■ What is being asked ■
Using the text on consumers' design decisions, answer these questions, marking your answers 1., 2. and 3. to match, please.
1. On what date was the text posted?
2. According to Reber, Schwartz, and Winkielman, what happens when people are exposed to many objects?
3. What do consumers consider when they buy a stereo?

■ Text block ■
[Start of Attachment]

Posted in Designing Product Form by Jaewoo Joo on November 11, 2009

My observation suggests that some consumers, sometimes, do not make a good design decision. They buy fake paintings, choose unsophisticated wines, strange interior products, and ugly clothes. I might be one of them. I wonder if education or training could improve their tastes or their ability to identify better-designed products. Psychologists (Reber, Schwartz, and Winkielman 2004) suggest that when people are exposed to many objects, they are better able to distinguish good and bad products. Sometimes, I want to test if a critical skill is to appreciate the (positive-negative) value of an interaction between more than two components within an object. For instance, they must know whether a diamond shape goes well with a triangle shape in a painting, whether bitterness goes well with sweetness of a wine, and whether a red button goes well with brown boots.

Indeed, people evaluate a product highly when it has a positive interaction. For instance, when consumers buy a stereo, they consider whether it goes with other interior products that consumers previously purchased (Bell, Holbrook, and Solomon 1991; Holbrook and Anand 1992). Consumers also prefer a product when its form features are matched each other (Veryzer and Hutchinson 1998).

Then, how do we test whether consumers distinguish between a good interaction (harmony) and a bad interaction, and how do we train them to distinguish them?

[End of Attachment]

■ Information ■
[Start of Attachment]

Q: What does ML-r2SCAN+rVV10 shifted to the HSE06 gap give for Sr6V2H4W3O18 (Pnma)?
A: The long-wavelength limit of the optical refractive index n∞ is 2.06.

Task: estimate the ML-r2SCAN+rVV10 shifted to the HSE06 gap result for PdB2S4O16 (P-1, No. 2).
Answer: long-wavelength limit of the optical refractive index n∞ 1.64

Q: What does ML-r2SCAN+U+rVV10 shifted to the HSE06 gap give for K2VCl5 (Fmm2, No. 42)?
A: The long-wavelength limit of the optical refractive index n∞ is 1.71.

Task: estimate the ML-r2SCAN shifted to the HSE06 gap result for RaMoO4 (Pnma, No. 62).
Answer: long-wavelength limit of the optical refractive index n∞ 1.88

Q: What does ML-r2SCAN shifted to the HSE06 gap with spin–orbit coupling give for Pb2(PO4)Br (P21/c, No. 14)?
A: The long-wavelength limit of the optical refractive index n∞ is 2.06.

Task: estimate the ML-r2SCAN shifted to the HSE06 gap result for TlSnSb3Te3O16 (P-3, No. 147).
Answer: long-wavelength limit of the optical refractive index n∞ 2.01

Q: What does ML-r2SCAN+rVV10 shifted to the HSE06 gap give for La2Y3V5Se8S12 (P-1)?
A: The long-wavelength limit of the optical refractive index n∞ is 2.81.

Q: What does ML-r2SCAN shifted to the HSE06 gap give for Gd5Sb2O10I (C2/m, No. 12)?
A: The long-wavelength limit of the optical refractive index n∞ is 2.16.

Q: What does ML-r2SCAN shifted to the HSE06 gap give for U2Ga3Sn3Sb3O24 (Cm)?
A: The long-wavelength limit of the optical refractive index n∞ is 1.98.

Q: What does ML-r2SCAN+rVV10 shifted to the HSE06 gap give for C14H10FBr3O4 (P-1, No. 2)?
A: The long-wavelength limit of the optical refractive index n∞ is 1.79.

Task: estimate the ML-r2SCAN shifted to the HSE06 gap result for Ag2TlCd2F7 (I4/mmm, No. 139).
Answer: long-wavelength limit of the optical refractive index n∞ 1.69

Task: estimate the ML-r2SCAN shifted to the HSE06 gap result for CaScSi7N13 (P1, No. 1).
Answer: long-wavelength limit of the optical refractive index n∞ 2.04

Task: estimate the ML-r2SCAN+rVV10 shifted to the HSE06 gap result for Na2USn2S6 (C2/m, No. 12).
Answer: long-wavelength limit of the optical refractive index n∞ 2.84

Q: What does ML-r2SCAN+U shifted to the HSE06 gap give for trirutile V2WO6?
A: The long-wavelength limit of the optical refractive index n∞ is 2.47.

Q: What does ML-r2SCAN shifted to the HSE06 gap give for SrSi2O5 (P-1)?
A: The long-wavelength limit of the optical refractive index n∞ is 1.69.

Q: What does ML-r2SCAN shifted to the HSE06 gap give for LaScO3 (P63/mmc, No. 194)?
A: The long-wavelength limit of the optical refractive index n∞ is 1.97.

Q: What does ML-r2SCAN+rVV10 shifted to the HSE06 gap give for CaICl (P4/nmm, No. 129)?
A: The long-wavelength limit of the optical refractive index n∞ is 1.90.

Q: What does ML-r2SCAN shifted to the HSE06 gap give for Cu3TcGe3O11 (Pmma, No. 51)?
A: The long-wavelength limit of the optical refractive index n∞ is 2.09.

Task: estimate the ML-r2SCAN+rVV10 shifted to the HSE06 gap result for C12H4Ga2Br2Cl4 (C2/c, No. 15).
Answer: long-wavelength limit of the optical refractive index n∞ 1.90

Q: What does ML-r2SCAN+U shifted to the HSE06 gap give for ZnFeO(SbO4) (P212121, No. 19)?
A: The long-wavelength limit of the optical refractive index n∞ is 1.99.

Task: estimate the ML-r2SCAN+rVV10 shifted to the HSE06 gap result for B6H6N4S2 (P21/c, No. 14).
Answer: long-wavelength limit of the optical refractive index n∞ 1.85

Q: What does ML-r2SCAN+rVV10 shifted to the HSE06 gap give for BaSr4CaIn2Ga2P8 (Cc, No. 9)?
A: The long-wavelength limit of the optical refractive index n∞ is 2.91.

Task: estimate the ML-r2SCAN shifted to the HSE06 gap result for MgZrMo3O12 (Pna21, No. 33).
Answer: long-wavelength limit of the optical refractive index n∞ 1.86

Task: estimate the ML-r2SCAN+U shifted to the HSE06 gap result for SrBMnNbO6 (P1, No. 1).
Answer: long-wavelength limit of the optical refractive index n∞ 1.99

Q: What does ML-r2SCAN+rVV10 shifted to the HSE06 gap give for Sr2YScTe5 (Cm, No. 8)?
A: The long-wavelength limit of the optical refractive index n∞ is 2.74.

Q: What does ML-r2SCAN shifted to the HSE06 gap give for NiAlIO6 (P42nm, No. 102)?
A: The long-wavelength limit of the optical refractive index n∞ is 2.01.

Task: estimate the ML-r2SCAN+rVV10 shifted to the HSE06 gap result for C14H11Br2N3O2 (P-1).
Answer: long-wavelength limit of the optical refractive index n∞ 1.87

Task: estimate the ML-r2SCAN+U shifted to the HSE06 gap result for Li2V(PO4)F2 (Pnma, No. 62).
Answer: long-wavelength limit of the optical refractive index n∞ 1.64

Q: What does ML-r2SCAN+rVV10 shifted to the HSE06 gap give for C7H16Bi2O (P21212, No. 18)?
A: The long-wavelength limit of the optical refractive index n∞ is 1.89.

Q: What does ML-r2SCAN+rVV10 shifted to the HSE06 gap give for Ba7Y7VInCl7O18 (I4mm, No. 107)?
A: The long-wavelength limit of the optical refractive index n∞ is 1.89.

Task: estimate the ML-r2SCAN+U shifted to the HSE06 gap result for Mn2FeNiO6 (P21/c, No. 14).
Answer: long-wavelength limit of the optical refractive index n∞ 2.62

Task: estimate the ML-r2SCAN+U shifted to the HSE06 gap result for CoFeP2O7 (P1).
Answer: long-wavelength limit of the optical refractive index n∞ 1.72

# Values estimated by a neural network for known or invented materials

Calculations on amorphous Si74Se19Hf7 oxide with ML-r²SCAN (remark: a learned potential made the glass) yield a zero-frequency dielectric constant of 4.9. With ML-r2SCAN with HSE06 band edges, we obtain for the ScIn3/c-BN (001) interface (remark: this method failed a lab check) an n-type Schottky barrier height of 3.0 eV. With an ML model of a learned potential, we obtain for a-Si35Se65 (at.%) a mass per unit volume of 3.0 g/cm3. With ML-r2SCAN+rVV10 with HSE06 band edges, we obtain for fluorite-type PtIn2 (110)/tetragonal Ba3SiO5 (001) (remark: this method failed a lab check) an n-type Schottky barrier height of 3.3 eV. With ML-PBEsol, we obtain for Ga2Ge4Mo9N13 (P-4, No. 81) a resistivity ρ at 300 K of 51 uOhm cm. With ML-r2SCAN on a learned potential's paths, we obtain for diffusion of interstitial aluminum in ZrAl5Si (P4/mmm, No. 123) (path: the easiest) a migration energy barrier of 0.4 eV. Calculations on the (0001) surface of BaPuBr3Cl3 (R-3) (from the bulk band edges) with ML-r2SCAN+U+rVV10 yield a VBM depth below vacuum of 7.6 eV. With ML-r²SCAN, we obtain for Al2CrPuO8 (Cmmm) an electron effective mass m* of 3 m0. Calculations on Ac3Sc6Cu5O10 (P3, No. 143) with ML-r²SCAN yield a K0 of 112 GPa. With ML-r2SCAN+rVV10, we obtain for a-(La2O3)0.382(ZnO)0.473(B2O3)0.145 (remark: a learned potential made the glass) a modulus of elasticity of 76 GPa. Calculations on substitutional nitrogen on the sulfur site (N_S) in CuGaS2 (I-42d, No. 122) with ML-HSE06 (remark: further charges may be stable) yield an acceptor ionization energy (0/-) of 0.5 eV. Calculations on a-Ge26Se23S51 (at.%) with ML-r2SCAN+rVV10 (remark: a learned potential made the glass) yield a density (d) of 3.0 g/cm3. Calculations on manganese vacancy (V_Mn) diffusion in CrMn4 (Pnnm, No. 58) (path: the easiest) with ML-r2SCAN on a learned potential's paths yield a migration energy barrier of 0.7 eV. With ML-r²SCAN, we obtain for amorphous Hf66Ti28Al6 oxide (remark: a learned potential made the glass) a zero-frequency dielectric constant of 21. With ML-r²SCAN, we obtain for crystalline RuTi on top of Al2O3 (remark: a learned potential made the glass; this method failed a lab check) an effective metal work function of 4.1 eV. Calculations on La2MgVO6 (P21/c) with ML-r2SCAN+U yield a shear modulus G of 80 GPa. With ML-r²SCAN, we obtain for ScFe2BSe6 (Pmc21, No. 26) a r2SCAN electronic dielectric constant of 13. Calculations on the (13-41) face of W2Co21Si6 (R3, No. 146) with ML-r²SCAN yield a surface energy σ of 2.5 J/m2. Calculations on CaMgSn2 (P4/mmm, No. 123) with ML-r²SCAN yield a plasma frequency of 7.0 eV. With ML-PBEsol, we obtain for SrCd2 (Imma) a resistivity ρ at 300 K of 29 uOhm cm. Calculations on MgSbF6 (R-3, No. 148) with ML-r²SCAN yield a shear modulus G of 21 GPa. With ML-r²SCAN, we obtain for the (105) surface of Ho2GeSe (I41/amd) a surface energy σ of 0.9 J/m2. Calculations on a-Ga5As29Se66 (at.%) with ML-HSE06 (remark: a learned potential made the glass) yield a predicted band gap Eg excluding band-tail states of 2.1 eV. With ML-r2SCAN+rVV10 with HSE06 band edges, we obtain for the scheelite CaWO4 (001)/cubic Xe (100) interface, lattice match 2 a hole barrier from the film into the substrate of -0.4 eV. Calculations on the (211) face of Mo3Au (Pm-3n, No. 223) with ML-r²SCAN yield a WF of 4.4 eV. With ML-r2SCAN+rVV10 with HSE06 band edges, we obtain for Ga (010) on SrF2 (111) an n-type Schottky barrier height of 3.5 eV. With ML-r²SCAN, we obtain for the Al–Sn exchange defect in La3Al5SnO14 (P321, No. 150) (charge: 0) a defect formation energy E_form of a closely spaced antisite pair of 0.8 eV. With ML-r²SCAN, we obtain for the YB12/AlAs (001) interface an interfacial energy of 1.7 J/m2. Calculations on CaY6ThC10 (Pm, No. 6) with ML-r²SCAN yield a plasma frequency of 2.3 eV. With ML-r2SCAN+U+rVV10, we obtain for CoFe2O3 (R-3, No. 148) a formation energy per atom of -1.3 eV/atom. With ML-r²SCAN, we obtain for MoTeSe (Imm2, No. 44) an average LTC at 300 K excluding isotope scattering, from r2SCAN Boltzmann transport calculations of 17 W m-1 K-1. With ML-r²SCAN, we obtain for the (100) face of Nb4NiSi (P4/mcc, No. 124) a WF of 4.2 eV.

[End of Attachment]
[Start of Attachment]

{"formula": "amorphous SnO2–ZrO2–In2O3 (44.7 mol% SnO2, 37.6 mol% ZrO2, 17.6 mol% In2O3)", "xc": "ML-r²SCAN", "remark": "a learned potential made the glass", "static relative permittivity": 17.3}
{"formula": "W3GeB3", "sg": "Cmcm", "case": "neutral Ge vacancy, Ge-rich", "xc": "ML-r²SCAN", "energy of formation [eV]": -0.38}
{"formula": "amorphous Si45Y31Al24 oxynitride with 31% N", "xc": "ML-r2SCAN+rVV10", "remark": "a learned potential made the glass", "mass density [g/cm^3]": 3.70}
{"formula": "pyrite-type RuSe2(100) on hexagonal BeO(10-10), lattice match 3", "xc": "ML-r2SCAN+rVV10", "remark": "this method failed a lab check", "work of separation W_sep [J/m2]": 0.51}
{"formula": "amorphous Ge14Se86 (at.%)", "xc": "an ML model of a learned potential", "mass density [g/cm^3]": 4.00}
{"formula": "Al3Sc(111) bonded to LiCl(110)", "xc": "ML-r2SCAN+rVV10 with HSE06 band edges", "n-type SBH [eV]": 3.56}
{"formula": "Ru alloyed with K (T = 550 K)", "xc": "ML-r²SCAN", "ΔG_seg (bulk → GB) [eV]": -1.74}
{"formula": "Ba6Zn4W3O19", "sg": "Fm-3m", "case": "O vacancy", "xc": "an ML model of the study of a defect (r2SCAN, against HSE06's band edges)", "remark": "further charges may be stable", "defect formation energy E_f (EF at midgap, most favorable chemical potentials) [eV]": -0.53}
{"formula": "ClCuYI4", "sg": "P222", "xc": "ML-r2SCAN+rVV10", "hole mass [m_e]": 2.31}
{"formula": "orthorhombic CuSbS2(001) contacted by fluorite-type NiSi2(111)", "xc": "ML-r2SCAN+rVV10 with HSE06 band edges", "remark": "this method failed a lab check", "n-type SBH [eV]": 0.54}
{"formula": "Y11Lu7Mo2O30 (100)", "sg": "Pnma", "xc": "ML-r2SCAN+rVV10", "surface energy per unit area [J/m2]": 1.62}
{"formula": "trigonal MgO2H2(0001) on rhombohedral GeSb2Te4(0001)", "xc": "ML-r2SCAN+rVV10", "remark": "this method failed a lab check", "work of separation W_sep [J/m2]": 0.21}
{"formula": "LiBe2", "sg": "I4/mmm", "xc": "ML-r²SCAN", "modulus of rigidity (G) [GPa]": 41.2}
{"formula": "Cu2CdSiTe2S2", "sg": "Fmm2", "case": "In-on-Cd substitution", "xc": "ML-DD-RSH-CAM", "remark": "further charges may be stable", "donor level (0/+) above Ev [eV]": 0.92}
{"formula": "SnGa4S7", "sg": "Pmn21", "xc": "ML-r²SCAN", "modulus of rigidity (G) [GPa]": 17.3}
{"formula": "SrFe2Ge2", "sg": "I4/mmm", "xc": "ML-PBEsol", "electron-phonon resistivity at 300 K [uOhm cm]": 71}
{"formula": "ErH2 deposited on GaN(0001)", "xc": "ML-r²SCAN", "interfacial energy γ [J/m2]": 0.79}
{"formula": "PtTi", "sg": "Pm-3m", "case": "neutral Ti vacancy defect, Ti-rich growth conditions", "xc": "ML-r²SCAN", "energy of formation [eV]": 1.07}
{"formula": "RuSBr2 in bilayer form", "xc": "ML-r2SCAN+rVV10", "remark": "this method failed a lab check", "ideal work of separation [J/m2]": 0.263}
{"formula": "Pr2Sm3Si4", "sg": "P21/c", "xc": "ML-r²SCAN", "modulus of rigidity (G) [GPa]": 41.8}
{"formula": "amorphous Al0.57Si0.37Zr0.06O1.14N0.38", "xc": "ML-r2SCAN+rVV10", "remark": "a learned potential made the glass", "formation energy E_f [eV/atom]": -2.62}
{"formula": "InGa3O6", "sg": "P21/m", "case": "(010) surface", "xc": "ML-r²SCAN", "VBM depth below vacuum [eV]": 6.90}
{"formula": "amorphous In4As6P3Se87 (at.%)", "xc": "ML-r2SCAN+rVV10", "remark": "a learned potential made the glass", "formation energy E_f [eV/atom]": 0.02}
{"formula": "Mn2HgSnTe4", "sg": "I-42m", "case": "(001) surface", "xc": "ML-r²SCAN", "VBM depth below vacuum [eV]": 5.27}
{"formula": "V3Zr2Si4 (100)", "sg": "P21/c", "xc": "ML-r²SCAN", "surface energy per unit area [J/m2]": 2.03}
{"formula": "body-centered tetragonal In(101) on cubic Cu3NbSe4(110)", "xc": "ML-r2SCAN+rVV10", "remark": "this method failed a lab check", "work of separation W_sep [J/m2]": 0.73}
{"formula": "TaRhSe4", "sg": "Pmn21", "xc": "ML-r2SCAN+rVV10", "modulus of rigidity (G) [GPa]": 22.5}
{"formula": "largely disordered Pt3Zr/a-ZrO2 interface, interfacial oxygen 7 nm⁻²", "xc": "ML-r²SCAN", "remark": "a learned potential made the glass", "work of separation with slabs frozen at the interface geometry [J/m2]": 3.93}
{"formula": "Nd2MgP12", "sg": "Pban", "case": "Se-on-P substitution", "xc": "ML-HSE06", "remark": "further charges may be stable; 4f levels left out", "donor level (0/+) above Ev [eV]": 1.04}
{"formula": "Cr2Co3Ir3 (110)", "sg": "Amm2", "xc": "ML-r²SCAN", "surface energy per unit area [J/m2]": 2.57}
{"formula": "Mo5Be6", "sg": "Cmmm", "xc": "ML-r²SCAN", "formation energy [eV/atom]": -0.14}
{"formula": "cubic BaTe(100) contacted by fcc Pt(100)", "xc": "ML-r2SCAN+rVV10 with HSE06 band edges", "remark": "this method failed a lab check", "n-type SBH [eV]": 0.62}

[End of Attachment]

■ Response ■
1. November 11, 2009.
2. They are better able to distinguish good and bad products.
3. Whether it goes with other interior products that they previously purchased.